BigRoddy commented 1 year ago

https://github.com/nebuly-ai/nebullvm/blob/f8796c25aa6b5428a16c4929cdcfe7ea9f5b3f27/apps/accelerate/chatllama/chatllama/rlhf/trainer.py#L323 https://github.com/nebuly-ai/nebullvm/blob/f8796c25aa6b5428a16c4929cdcfe7ea9f5b3f27/apps/accelerate/chatllama/chatllama/rlhf/trainer.py#L348

It looks like these two pieces of code are miscalculated. What it wants to calculate here is the length of the actions under different actor and critic tokenizer encoding conditions, but the actor actually calculates the length of the actions and assigns the value to the action_len_actor, but the critic calculates the length of the inputs states_critic and assigns to the action_len_critic, resulting in a mismatch in the dimensions of logits and values.

PierpaoloSorbellini commented 1 year ago

Hi @BigRoddy thanks for reaching out! Yep I think that this could be a bug in the code, we haven't fully tested the training under different tokenizers even if we have started to implement it. Thanks for the issue and the detailed analysis, if you want to contribute to the repo feel free to open a PR with the adjustment!

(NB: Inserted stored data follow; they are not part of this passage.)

A fitted model's guesses for possibly hypothetical materials (not first-principles results):

ML-r2SCAN+rVV10 run on silicon aluminum yttrium oxide glass (Si0.6Al0.25Y0.15O1.8) (remark: a learned potential made the glass) finished: density = 2.89 g/cm³
ML-r2SCAN+rVV10 run on Ta(110) on Nb2O5(110) (remark: this method failed a lab check) finished: work of separation = 2.66 J/m²
ML-r2SCAN+rVV10 run on TaS2 contact to MoSe2 monolayer finished: unrelaxed work of separation = 0.35 J/m²
ML-r2SCAN, averaged at 300 K, over all directions run on trigonal magnesium strontium oxide (Mg2SrO3) in P-3m1 finished: mean hole mass = 1.75 mₑ
ML-DFT (r2SCAN) run on Ta with As in solid solution (550 K) finished: free energy of segregation to grain boundaries = -1.44 eV
ML-DFT (r2SCAN) run on body-centered cubic Al, dilute Sc impurity finished: heat of solution from its element = -1.19 eV
ML-DFT (r2SCAN) run on LaSr3TcO6 in R-3c finished: hole mass = 5.3 m_e
ML-r2SCAN+rVV10 run on bilayer Mn3Se4 (remark: this method failed a lab check) finished: work of separation = 0.458 J/m²
ML-r2SCAN+rVV10 run on silicon phosphorus sodium barium oxide glass (Si0.43P0.3Na0.19Ba0.08O1.785) (remark: a learned potential made the glass) finished: Young's modulus = 45.1 GPa
an ML model of a dielectric-dependent hybrid + SOC run on CaHfO3/K0.5Ag0.5TaO3 heterostructure, (001) orientation, at the in-plane lattice constant of Ba0.5Pb0.5SnO3 (remark: this method failed a lab check) finished: hole barrier from the first layer into the second = -0.59 eV
ML-DFT (r2SCAN) run on Ra5NS4 in I4/mmm finished: plasma frequency = 0.80 eV
ML-r2SCAN+rVV10 with HSE06 band edges run on TaAs2(20-1)/ScAl3N4(010) [wurtzite (11-20)] stack (remark: this method failed a lab check) finished: electron barrier = 2.43 eV
ML-DFT (r2SCAN) run on trigonal palladium rhodium telluride (PdRh2Te4) in P3m1 finished: formation energy = -0.38 eV/atom
ML-r2SCAN with HSE06's shift run on SiPON glass (23.3 at.% Si, 13.1 at.% P, 31.8 at.% O and 31.8 at.% N) (remark: a learned potential made the glass; this method failed a lab check) finished: estimated Tauc gap = 5.21 eV
ML-r2SCAN+rVV10 run on Nb3Se4(10-10) deposited on PdHg(101) (remark: this method failed a lab check) finished: work of separation = 1.33 J/m²
ML-r2SCAN+rVV10 run on Li2NiVS4 in Fddd finished: estimated band gap = 0.18 eV
ML-r2SCAN+rVV10 run on Ra6RhN in C2/m finished: plasma frequency = 1.72 eV
ML-r2SCAN+rVV10 run on monoclinic BeAl2SiO6 in C2 finished: bulk modulus = 213 GPa
ML-DFT (r2SCAN) run on hexagonal AgPb3SiO4Br3 in P63 finished: electronic permittivity by r2SCAN = 4.41
ML-DFT (r2SCAN) run on orthorhombic intermetallic ZrIrIn in Pnma finished: bulk modulus = 146 GPa
ML-hybrid DFT (HSE06) run on monoclinic C4H10N8NiS2 in C2/c finished: estimated band gap = 3.87 eV
ML-r2SCAN+U run on triclinic barium manganese oxide (Ba3Mn7O10) in P1, (10-1) facet finished: ionization energy = 2.87 eV
ML-r2SCAN+rVV10 with HSE06 band edges run on MoSeO in P-3m1, Se on O's site, in the growth that favours it most (remark: further charges may be stable) finished: formation energy with Fermi level in mid gap = 0.85 eV
ML-hybrid DFT (HSE06) run on Hf2V2O9 in C2/c finished: estimated band gap = 4.15 eV
ML-r2SCAN with hybrid band edges run on a-MgO0.61N0.26 deposited on InP (remark: a learned potential made the glass; this method failed a lab check) finished: electron barrier = 1.11 eV
ML-DFT (r2SCAN) run on Ca2Si7O16 in P-4b2 finished: static dielectric constant = 6.55
ML-r2SCAN with HSE06's shift run on Ti-doped HfO2 glass (4 cation % Ti) (remark: a learned potential made the glass; this method failed a lab check) finished: estimated Tauc gap = 4.76 eV
ML-DFT (r2SCAN) run on rhombohedral intermetallic Mn3Pt4 in R3, (11-23) facet finished: surface energy = 1.79 J/m2
ML-r2SCAN+rVV10 run on Rb14V7Te7S15 in P3 finished: mean electron effective mass = 10.5 m_e
ML-DFT (r2SCAN) run on film of crystalline Pt3Ti on a-SiO2 (remark: a learned potential made the glass) finished: unrelaxed work of separation = 1.40 J/m²
ML-r2SCAN+rVV10 run on SrGa2Te4(110) deposited on RbCaF3(100) (remark: this method failed a lab check) finished: work of separation = 0.42 J/m²
ML-DFT (r2SCAN) run on monoclinic barium lead gallium oxide (Ba2PbGa6O12) in Cm finished: shear modulus = 35.1 GPa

PierpaoloSorbellini commented 1 year ago

Hi @BigRoddy This Should fix your issue if I stand correctly: You can find all the source code in the PR #306

if self.use_same_tokenizer:
    sequences_critic = sequences_actor
    sequences_mask_critic = sequences_mask_actor
    action_len_critic = action_len_actor
else:
    encoded_critic = change_tokenization(
        sequences_actor,
        self.actor.tokenizer,
        self.critic.tokenizer,
    )
    # split the encoded_critic in tokens and maks
    sequences_critic = encoded_critic["input_ids"].to(
        sequences_actor.device,
    )
    sequences_mask_critic = (
        encoded_critic["attention_mask"]
        .to(sequences_actor.device)
        .long()
        .detach()
    )

    # compute len of actions for the critic tokenizer
    action_len_critic = states_critic.shape[1]